The function of art within the social division of work is to transcend the
necessity of answering questions of topical interest and thus to provide
access to general questions. Engaged as it is in an investigation of the
mysterious empire of non-practical, art can be anything except present
oriented. It satisfies a need before the need is even born and realized;
works of art may be considered answers to questions which the present has
not even got around to asking. Culture serves survival by preparing one
for future problems, that is for types of problems as yet unknown. Art
attempts to produce the absolutely different (the anti-present) through
which it furthers the vitally important ability of its analogy-free
reception. In other words, it is future-management. From the perspective
of the present it must inevitably seem to be the realization
unintelligible anything. The simple fact that a work of art does not
obligatorily have to be intelligible for the present and that it may only
become intelligible in the future causes serious conflicts for many. A
work of art has plenty of time, it is in no hurry like kitsch is. The
loyalty due to the realization of the above is, in fact, the source of
energy for radical interpretation.

Politics, however, could not focus on anything but the present even if it
wanted to. Otherwise, it would not be able to control the processes in the
civilization of present effectively. It will not manage to influence
history unless a poster or a slogan can find supporters within the society
of the living.
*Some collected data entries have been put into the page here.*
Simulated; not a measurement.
{"formula": "SrCu2O4", "space_group": "I4_1/a", "property": "lattice thermal conductivity", "of": {"temperature_K": 600}, "method": {"name": "the phonons' Boltzmann equation with three-phonon, four-phonon and isotope scattering, and wave-like tunnelling between branches, on forces from r²SCAN", "program": "The DFT code, phono3py 4.13 and FourPhonon 1.3, with our own scripts for the force constants", "known_error": "In our test of r²SCAN near 300 K on 44 crystals that are bonded in three dimensions, it lay typically 13% above single crystals' measured values and 50% above polycrystals', and one in ten was off by a factor of 2."}, "notes": ["The crystal is taken as perfectly ordered, and any mixing of its elements on one kind of site, as in a solid solution, would usually lower the conductivity, and greatly if their masses differ widely.", "The conductivity is a mean over directions, for the perfect lattice as it is at 0 K, whether or not that survives to this temperature.", "The force constants were fitted to the forces in 100 randomly displaced supercells, with Born charges found by perturbation theory with r²SCAN.", "The strongest bonds set the cubic forces' share, which says little of a loosely held atom.", "The carriers' medians are weighted by the heat that each mode carries, and that of the free path needn't be the product of the other two. These medians follow whichever modes still carry the heat, so more scattering can raise them.", "Branches are counted from the lowest at each wavevector.", "The phonons' mesh has 490 wavevectors, and a listed mode's share of the heat is that of all its equivalent wavevectors together. The modes nearest Γ also stand for the longer waves that the mesh misses, so their shares, and those of the lowest frequencies, depend on the mesh.", "Tunnelling between branches is in the conductivity, and is left out of the shares of the heat and of the medians.", "The grains' walls are taken to scatter every phonon. The values by axis within one grain have the bulk crystal's tunnelling.", "Wavevectors q are in the reciprocal axes of the conventional cell.", "The remaining notes are on the crystal's structure and ground state.", "In our tests on oxides and fluorides of Cu or Ag that is beyond divalent, the gap in r²SCAN was typically 45 to 65% narrower than HSE06's, which may itself be too wide."], "structure": {"origin_choice": 2, "cell": {"a": 5.954, "c": 9.464}, "sites": [["Sr", "4a", 0, 0.25, 0.125], ["Cu", "8d", 0, 0, 0.5], ["O", "16f", 0.1426, 0.0103, 0.3283]], "relaxed_in": "r²SCAN", "starting_structure": "a calculated one, made by putting other elements into a structure from the Materials Project or the Crystallography Open Database and relaxing it with the learned potential PET-OMat"}, "values": {"conductivity_W_per_m_K": 6.9, "conductivity_by_axis_W_per_m_K": {"a": 6.6, "b": 6.6, "c": 7.3}, "isotopically_pure_conductivity_W_per_m_K": 6.9, "conductivity_in_100_nm_grains_W_per_m_K": 4.9, "conductivity_by_axis_within_one_100_nm_grain_W_per_m_K": {"a": 4.8, "b": 4.8, "c": 5.2}, "frequency_below_which_heat_is_carried_in_100_nm_grains_cm-1": {"50%": 77, "90%": 181}, "percent_of_heat_by_the_lowest_three_branches_in_100_nm_grains": 71, "lattice_thermal_diffusivity_mm2_per_s": 2.1, "isochoric_heat_capacity_MJ_per_m3_K": 3.21, "heat_carriers": {"median_free_path_nm": 31, "median_speed_km_per_s": 3.0, "median_lifetime_ps": 9.2, "percent_of_heat_capacity_that_carries_half_the_heat": 1.0}, "frequency_below_which_heat_is_carried_cm-1": {"50%": 66, "90%": 152}, "percent_of_heat_by_frequency_cm-1": {"0 to 25": 9, "25 to 50": 22, "50 to 75": 27, "75 to 100": 16, "100 to 125": 11, "125 to 150": 4, "150 to 175": 3, "175 to 200": 2, "200 to 225": 1, "over 225": 5}, "percent_of_heat_by_branch": {"1": 33, "2": 22, "3": 24, "4": 5, "5": 3, "6": 2, "7 to 42": 12}, "modes_that_carry_the_most_heat": [{"branch": 3, "at": "q = (1/7, 0, 1/5)", "equivalent_wavevectors": 8, "frequency_cm-1": 66, "speed_km_per_s": 6.4, "lifetime_ps": 12, "percent_of_heat": 4.9}, {"branch": 3, "at": "q = (1/7, 0, 0)", "equivalent_wavevectors": 4, "frequency_cm-1": 44, "speed_km_per_s": 5.5, "lifetime_ps": 19, "percent_of_heat": 3.5}, {"branch": 1, "at": "q = (1/7, 0, 0)", "equivalent_wavevectors": 4, "frequency_cm-1": 19, "speed_km_per_s": 3.6, "lifetime_ps": 38, "percent_of_heat": 3.0}, {"branch": 2, "at": "q = (1/7, 0, 0)", "equivalent_wavevectors": 4, "frequency_cm-1": 24, "speed_km_per_s": 3.0, "lifetime_ps": 55, "percent_of_heat": 3.0}, {"branch": 1, "at": "q = (1/7, 0, 1/5)", "equivalent_wavevectors": 8, "frequency_cm-1": 28, "speed_km_per_s": 3.1, "lifetime_ps": 29, "percent_of_heat": 2.8}, {"branch": 3, "at": "q = (1/7, 1/7, 1/5)", "equivalent_wavevectors": 8, "frequency_cm-1": 77, "speed_km_per_s": 5.9, "lifetime_ps": 8.7, "percent_of_heat": 2.7}, {"branch": 1, "at": "q = (1/7, 1/7, 1/5)", "equivalent_wavevectors": 8, "frequency_cm-1": 36, "speed_km_per_s": 3.4, "lifetime_ps": 26, "percent_of_heat": 2.6}, {"branch": 1, "at": "q = (1/7, 1/7, 0)", "equivalent_wavevectors": 4, "frequency_cm-1": 31, "speed_km_per_s": 3.9, "lifetime_ps": 30, "percent_of_heat": 2.3}], "heat_capacity_weighted_anharmonic_linewidth_percent_of_frequency": 2.7, "cubic_forces_at_classical_thermal_displacements_percent_of_harmonic": 22, "four_phonon_percent_of_heat_carrying_phonons_scattering": 8, "tunnelling_percent_of_conductivity": 7}, "ground_state": {"method": "r²SCAN", "program": "dft", "energy_above_hull_meV_per_atom": 0, "magnetic_order": "none"}, "notes_on_the_results": {"notes": ["The conductivity would be 8% higher without four-phonon scattering, and unchanged in the relaxation-time approximation.", "Our own correction for the longest sound waves, which phono3py's mesh samples poorly, gives 13% of the conductivity.", "Tunnelling isn't calculated again for the mean values without four-phonon scattering, with one isotope of each element and in grains, but is held at 0.46 W/(m K).", "By the fitted force constants, the lowest optical mode at Γ is 143 cm⁻¹, with 49% of its kinetic energy on Cu, 39% on Sr and 12% on O; and the lowest mode of the waves that double the cell, at q = (1/2, 0, 1/2), is 78 cm⁻¹, moving the atoms mostly perpendicular to c, with 56% of its kinetic energy on Sr, 22% on O and 22% on Cu.", "A separate calculation of its harmonic spectrum, by frozen waves, found no imaginary mode at its own wavevectors."]}, "run_times": {"this_property": ["Drawing of randomly displaced supercells: 2 s on 4 vCPUs (Intel Xeon).", "r²SCAN single point, 92 runs: from 9 s (56 atoms, 2×2×2 k-mesh) to 32 s (70 atoms, 16 k-points) on 16 vCPUs (AMD EPYC), summing to 26 min.", "r²SCAN single point, 12 runs (42 atoms, 12 k-points): 16 to 32 s each on 4 vCPUs (AMD EPYC), summing to 5.8 min.", "r²SCAN DFPT permittivity and Born charges with their ground state (14 atoms, 128 k-points, further k-points of its own for the field's response): 12 s on 16 vCPUs (AMD EPYC).", "phono3py and FourPhonon, phonon Boltzmann transport with three-phonon scattering and randomly sampled four-phonon processes, after a fit of force constants to given forces (14 atoms, 490 three-phonon q-points): 4.8 min on 16 vCPUs (Intel Xeon).", "Together these used 8.5 vCPU-hours."]}}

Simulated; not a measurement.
{"formula": "C16H13IN2O", "space_group": "P-1", "property": "orbital make-up of the electronic states", "method": {"name": "r²SCAN+rVV10, with Löwdin's projections of the states", "program": "our DFT code", "known_error": "In our tests on 61 crystals, our DFT code and VASP agreed within 0.05 eV on a centre and 1 point on a share nine times in ten, but another choice of orbitals often changes a share by 10 to 60% of itself, and typically moves a centre by 0.1 eV, or by 0.3 for an early metal's d and 0.7 for a metal's p."}, "notes": ["Our DFT code projects the states on free atoms' orbitals, made orthogonal by Löwdin's method, and our own script averages over energy, so counts and shares are approximate.", "A shell's centre is the mean energy of the middle 80% of its filled states, over all its element's atoms, and its marks are the means around their 10% and 90% points. Its count includes its share of the bonds, so a formally empty shell has one too.", "What a shell has below the lowest energy that is counted, as in the 2s bands of N, O and F, is left out, so its count can be short.", "Energies are from the valence-band top, and states are counted down to −12 eV. A shell may have gaps between its marks, so its centre is a mean and needn't be a level. Weight in a distant band can pull a mark far out, and the centre too.", "The shares of the highest filled and the lowest empty state are means over any states that are degenerate with them. Those within 0.3 eV can differ, since a flatter band nearby can outweigh that state.", "The rest of the states lies in shells that aren't named, such as most elements' outer s, or in no orbital, as between the atoms.", "These states are calculated without spin–orbit coupling, which would split I 5p.", "The remaining notes are on the crystal's structure and ground state.", "In a crystal of molecules, the gap in r²SCAN+rVV10 was typically 35 to 45% narrower than by G₀W₀ in our tests."], "structure": {"cell": {"a": 8.256, "b": 8.544, "c": 9.891, "alpha": 102.16, "beta": 95.86, "gamma": 95.49}, "sites": [["C", "2i", 0.0226, 0.448, 0.3224], ["C", "2i", 0.0424, 0.1913, 0.3516], ["C", "2i", 0.1166, 0.0606, 0.3778], ["C", "2i", 0.1348, 0.3689, 0.7195], ["C", "2i", 0.1362, 0.3391, 0.3593], ["C", "2i", 0.1402, 0.7946, 0.6825], ["C", "2i", 0.1845, 0.9532, 0.9309], ["C", "2i", 0.2301, 0.9313, 0.797], ["C", "2i", 0.2478, 0.5302, 0.7369], ["C", "2i", 0.2632, 0.0797, 0.036], ["C", "2i", 0.2867, 0.0812, 0.4122], ["C", "2i", 0.305, 0.36, 0.3936], ["C", "2i", 0.3557, 0.0364, 0.7696], ["C", "2i", 0.3802, 0.2286, 0.4203], ["C", "2i", 0.3893, 0.1853, 0.0099], ["C", "2i", 0.4345, 0.1614, 0.8765], ["H", "2i", 0.0465, 0.9446, 0.3705], ["H", "2i", 0.0883, 0.8702, 0.953], ["H", "2i", 0.1298, 0.3344, 0.8197], ["H", "2i", 0.1766, 0.2696, 0.6481], ["H", "2i", 0.1496, 0.7183, 0.4789], ["H", "2i", 0.2282, 0.0957, 0.1401], ["H", "2i", 0.3247, 0.5285, 0.6529], ["H", "2i", 0.3252, 0.5619, 0.837], ["H", "2i", 0.3459, -0.0212, 0.4313], ["H", "2i", 0.3759, 0.4748, 0.3974], ["H", "2i", 0.3905, 0.0195, 0.6658], ["H", "2i", 0.4501, 0.283, 0.0929], ["H", "2i", 0.5125, 0.2395, 0.4446], ["O", "2i", 0.2217, 0.7838, 0.5638], ["N", "2i", 0.0314, 0.6017, 0.3341], ["N", "2i", 0.1256, 0.6413, 0.7291], ["I", "2i", 0.3694, 0.6885, 0.1682]], "relaxed_in": "r²SCAN+rVV10", "starting_structure": "a measured one from the Crystallography Open Database"}, "values": {"filled_shells": {"C 2p": {"electrons_per_atom": 2.7, "centre_eV": -4.91, "lower_mark_eV": -9.3, "upper_mark_eV": -1.3}, "H 1s": {"electrons_per_atom": 0.7, "centre_eV": -5.78, "lower_mark_eV": -9.9, "upper_mark_eV": -2.9}, "O 2p": {"electrons_per_atom": 4.7, "centre_eV": -3.89, "lower_mark_eV": -8.4, "upper_mark_eV": -1.3}, "N 2p": {"electrons_per_atom": 3.5, "centre_eV": -3.88, "lower_mark_eV": -9.2, "upper_mark_eV": -0.1}, "I 5p": {"electrons_per_atom": 4.9, "centre_eV": -1.57, "lower_mark_eV": -4.2, "upper_mark_eV": -0.4}}, "shares_within_0.3_eV_of_the_valence_band_top_percent": {"N 2p": 55, "C 2p": 18, "I 5p": 11, "H 1s": 9, "O 2p": 5, "the rest": 3}, "shares_within_0.3_eV_of_the_conduction_band_bottom_percent": {"C 2p": 75, "N 2p": 15, "H 1s": 2, "O 2p": 1, "I 5p": 1, "the rest": 6}, "shares_of_the_highest_filled_state_percent": {"N 2p": 58, "C 2p": 18, "H 1s": 10, "I 5p": 7, "O 2p": 4, "the rest": 3}, "shares_of_the_lowest_empty_state_percent": {"C 2p": 75, "N 2p": 14, "H 1s": 3, "I 5p": 2, "O 2p": 1, "the rest": 6}}, "ground_state": {"method": "r²SCAN+rVV10", "program": "our DFT code", "energy_above_hull_meV_per_atom": 240, "magnetic_order": "none"}, "notes_on_the_results": {"notes": ["The remaining notes are on the crystal's structure and ground state.", "Its volume ends 6% smaller than in the measured structure from which it began. The calculation leaves out thermal and zero-point expansion."]}, "run_times": {"this_property": ["Our DFT code, r²SCAN+rVV10 single point with density of states (66 atoms, 3×3×3 k-mesh, 294-point k-mesh for the density of states): 5.5 min on 16 vCPUs (Intel Xeon)."]}}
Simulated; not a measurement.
{"formula": "ScCoPt2", "space_group": "P4/mmm", "property": "orbital make-up of the electronic states", "method": {"name": "r²SCAN, with Löwdin's projections of the states", "program": "our DFT code", "known_error": "In our tests on 61 crystals, our DFT code and VASP agreed within 0.05 eV on a centre and 1 point on a share nine times in ten, but another choice of orbitals often changes a share by 10 to 60% of itself, and typically moves a centre by 0.1 eV, or by 0.3 for an early metal's d and 0.7 for a metal's p."}, "notes": ["Our DFT code projects the states on free atoms' orbitals, made orthogonal by Löwdin's method, and our own script averages over energy, so counts and shares are approximate.", "A shell's centre is the mean energy of the middle 80% of its filled states, over all its element's atoms, and its marks are the means around their 10% and 90% points. Its count includes its share of the bonds, so a formally empty shell has one too.", "Energies are from the Fermi level, and states are counted down to −12 eV, or −17 for Sc 3d. A shell may have gaps between its marks, so its centre is a mean and needn't be a level. Weight in a distant band can pull a mark far out, and the centre too.", "Densities of states are of both spins, and are converged to about 5%, except beside narrow peaks and in dips. Those at the Fermi level are averaged over about 0.1 eV, so beside a steep edge they take in its tail.", "The rest of the states lies in shells that aren't named, such as most elements' outer s, or in no orbital, as between the atoms. Most metals' empty p shells aren't projected on, so their neighbours' counts and shares take in part of that weight.", "The d shell of Sc is wide enough to take in part of the neighbours' states, so its weight in the filled states and at the Fermi level can be too high.", "These states are calculated without spin–orbit coupling, which would split Pt 5d.", "The remaining notes are on the crystal's structure and ground state.", "r²SCAN puts the magnetic metals Cr, Fe and Co too low in energy beside many of their compounds, so one that has been made can seem unstable, most of all where that element is among its competing phases.", "r²SCAN can give a metal moments that are too large, or that the real one lacks, and can choose the wrong order."], "caution": "The crystal's structure or ground state is in some doubt; see the notes after the results.", "structure": {"cell": {"a": 3.991, "c": 3.788}, "sites": [["Sc", "1a", 0, 0, 0], ["Co", "1c", 0.5, 0.5, 0], ["Pt", "2e", 0, 0.5, 0.5]], "relaxed_in": "r²SCAN", "starting_structure": "a calculated one from the Alexandria database"}, "values": {"filled_shells": {"Sc 3d": {"electrons_per_atom": 1.9, "centre_eV": -3.14, "lower_mark_eV": -5.7, "upper_mark_eV": -0.6}, "Co 3d": {"electrons_per_atom": 7.7, "centre_eV": -2.22, "lower_mark_eV": -4.5, "upper_mark_eV": -0.7}, "Pt 5d": {"electrons_per_atom": 9.0, "centre_eV": -3.72, "lower_mark_eV": -5.5, "upper_mark_eV": -1.7}}, "states_at_the_fermi_level_per_eV_per_atom": 0.34, "mean_states_per_eV_per_atom_in_ranges_from_the_fermi_level": {"−1.5 to 0 eV": 0.84, "−0.3 to 0 eV": 0.4, "0 to 0.3 eV": 0.34, "0 to 1.5 eV": 0.45}, "shares_at_the_fermi_level_percent": {"Co 3d": 34, "Pt 5d": 27, "Sc 3d": 14, "the rest": 25}, "states_at_the_fermi_level_per_eV_per_atom_of_its_element": {"Sc 3d": 0.19, "Co 3d": 0.45, "Pt 5d": 0.18}}, "ground_state": {"method": "r²SCAN", "program": "our DFT code", "energy_above_hull_meV_per_atom": 62, "magnetic_order": "antiferromagnetic"}, "notes_on_the_results": {"notes": ["Within 1.5 eV of the Fermi level the density of states, per eV and atom and averaged over about 0.1 eV, is highest (1.26) at −0.85 eV. Within 1.5 eV of the Fermi level it is lowest (0.32) at +0.35 eV.", "The remaining notes are on the crystal's structure and ground state.", "In its magnetic order, a distortion strains the crystal by up to 2.0%, which is averaged out in the structure that is given."]}, "run_times": {"this_property": ["Our DFT code, r²SCAN single point with density of states (8 atoms, 405 k-points, 2,312-point k-mesh for the density of states, spin-polarised): 80 s on 16 vCPUs (Intel Xeon)."]}}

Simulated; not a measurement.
{"formula": "NiVSbO6", "space_group": "P-31c", "property": "relaxed structure and formation energy", "method": {"name": "r²SCAN+U (U = 2.4 eV on Ni and 1 eV on V)", "program": "dft", "known_error": "On oxides and halides with a U in our tests, it missed measured formation enthalpies by 0.03 eV per atom and volumes by 1% on average. Its competing phases and elements may have used any of our builds. Put on one zero, their energies agreed within 0.13 meV per atom in nine of ten, but about one magnetic run in fifty ended in another state."}, "notes": ["A learned potential took the relaxation's first steps, and DFT finished it. No distortion of lower symmetry was looked for, except any that an order of spins or orbitals brings, so the crystal may be unstable against one.", "The values with spin–orbit coupling rest on a further run, with no atom moved and the spins started along c. All the others leave it out.", "The hull is built from a list of measured and predicted phases of these elements, in the same method. Most of those were relaxed by a learned potential and then loosely by DFT, which in a few left the potential's cell as it was.", "The energies of the metals with a U, and of O₂, F₂ and Cl₂, each have a shift that is fitted to measured formation enthalpies.", "The formation energy is relative to Ni's fitted energy, V's fitted energy, rhombohedral Sb and O₂'s fitted energy.", "Our list of phases has no other structure of this formula, so none was compared.", "Its gap is called direct or indirect in the zone of the magnetic cell, which is twice as large as the crystal's primitive cell and folds its bands.", "In our tests on oxides of divalent Mn or Ni, the gap in r²SCAN with a U was mostly too narrow, by up to 1.8 eV.", "r²SCAN+U can choose the wrong magnetic order, or give one to a crystal that really has none."], "values": {"formation_energy_eV_per_atom": -1.719, "energy_above_hull_meV_per_atom": 144, "band_gap_eV": 1.62, "gap_is_direct": true, "least_direct_gap_eV": 1.62, "density_g_per_cm3": 5.67, "volume_Å3_per_atom": 10.66, "magnetic_order": "antiferromagnetic", "kind_of_order_is_decided_in_this_method": true, "net_moment_μB_per_formula_unit": 0.0, "formation_energy_with_spin_orbit_eV_per_atom": -1.715, "band_gap_with_spin_orbit_eV": 1.62, "dimensions_of_bonding": 3, "is_polar": false, "nearest_neighbours_Å": {"V–O": 1.88, "Sb–O": 1.98, "Ni–O": 2.12}, "neighbours": {"Ni": "6 O at 2.12 Å [NiO₆ octahedron]", "V": "6 O at 1.88 Å [VO₆ octahedron, angles 85 to 92°]", "Sb": "6 O at 1.98 Å [SbO₆ octahedron, angles 80 to 95°]", "O": "1 V at 1.88 Å, 1 Sb at 1.98 Å and 1 Ni at 2.12 Å"}, "shortest_distances_of_other_pairs_Å": {"V–Sb": 2.9, "Ni–V": 3.64, "Ni–Sb": 3.64}, "lowest_mixture_of_other_formulas": [{"formula": "NiSb2O6", "space_group": "P4_2/mnm", "share_of_atoms": 0.5, "formation_energy_eV_per_atom": -1.619, "structure_is_from": "the Materials Project"}, {"formula": "NiV2O6", "space_group": "P-1", "share_of_atoms": 0.5, "formation_energy_eV_per_atom": -2.107, "structure_is_from": "the Materials Project"}], "energy_above_that_mixture_meV_per_atom": 144}, "structure": {"cell": {"a": 5.021, "c": 8.791}, "sites": [["Ni", "2b", 0, 0, 0], ["V", "2c", "1/3", "2/3", 0.25], ["Sb", "2d", "2/3", "1/3", 0.25], ["O", "12i", 0.015, 0.3604, 0.1319]], "relaxed_in": "r²SCAN+U (U = 2.4 eV on Ni and 1 eV on V)", "before_relaxation": {"source": "a calculated one from the Alexandria database", "space_group": "P-31c", "cell": {"a": 5.09, "c": 8.949}, "sites": [["Ni", "2b", 0, 0, 0], ["V", "2c", "1/3", "2/3", 0.25], ["Sb", "2d", "2/3", "1/3", 0.25], ["O", "12i", 0.0145, 0.3604, 0.1321]]}}, "notes_on_the_results": {"notes": ["Through its 6 O, Ni shares corners with 6 V and 6 Sb. Through its 6 O, V shares edges with 3 Sb, and corners with 6 Ni. Through its 6 O, Sb shares edges with 3 V, and corners with 6 Ni.", "Occupations of the d shells' natural orbitals, out of 1 for each spin, with U = 2.4 eV on Ni and 1 eV on V: Ni, majority 1.00 × 3, 0.99 × 2 and minority 0.99 × 3, 0.12 × 2; V, 0.39, 0.38, 0.26 × 2, 0.25 in both spins."]}, "run_times": {"relaxation_and_ground_state": ["The learned potential PET-OMat, first guess at the structure, which DFT may not use (18 atoms): 7 s on 4 vCPUs (Intel Xeon).", "r²SCAN+U single point, 7 runs (18 atoms): from 8 s (75 k-points, light settings) to 15 s (108 k-points, spin-polarised, light settings) on 4 vCPUs (AMD EPYC), summing to 89 s.", "r²SCAN+U single point, 7 runs (spin-polarised): from 11 s (18 atoms, 320 k-points) to 41 s (72 atoms, 24 k-points, light settings) on 16 vCPUs (AMD EPYC), summing to 2.7 min.", "r²SCAN+U relaxation (18 atoms, 48 k-points, spin-polarised, 6 steps): 10 s on 16 vCPUs (AMD EPYC).", "r²SCAN+U single point with band energies, 3 runs (36 atoms, spin-polarised): from 15 s (16 k-points, bands at 11 k-points) to 55 s (160 k-points, bands at 46 k-points) on 16 vCPUs (AMD EPYC), summing to 1.8 min.", "r²SCAN+U+SOC single point with band energies (36 atoms, 16 k-points, bands at 11 k-points): 53 s on 16 vCPUs (AMD EPYC).", "Together these used 95 vCPU-minutes."]}}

The function of a political movement or newspaper article
is topical and by no means eternal: it must work and be effective in the
present. On the part of politics this requires a kind of
present-management, which allows for the temporary inconsistencies of
means and purposes so that a major conception can be implemented in a
linear sequence of steps taken.

Works of art also influence social changes, they may foretell or amplify
them, the crucial difference being that art does this in diffuse,
unpredictable ways which, as a rule, only become apparent in retrospect.
Politics is the world of ephemeral topicalities, while art is - at least
comparatively - timeless, and thus not particularly tied to the present.
It happens extremely rarely that the politics by which current events are
shaped can produce even a timeless moment, if nothing more. Usually, this
temporary coexistence of short and long-term thinking only occurs in the
communicational ecstasy of revolutions, increasingly rare as they are.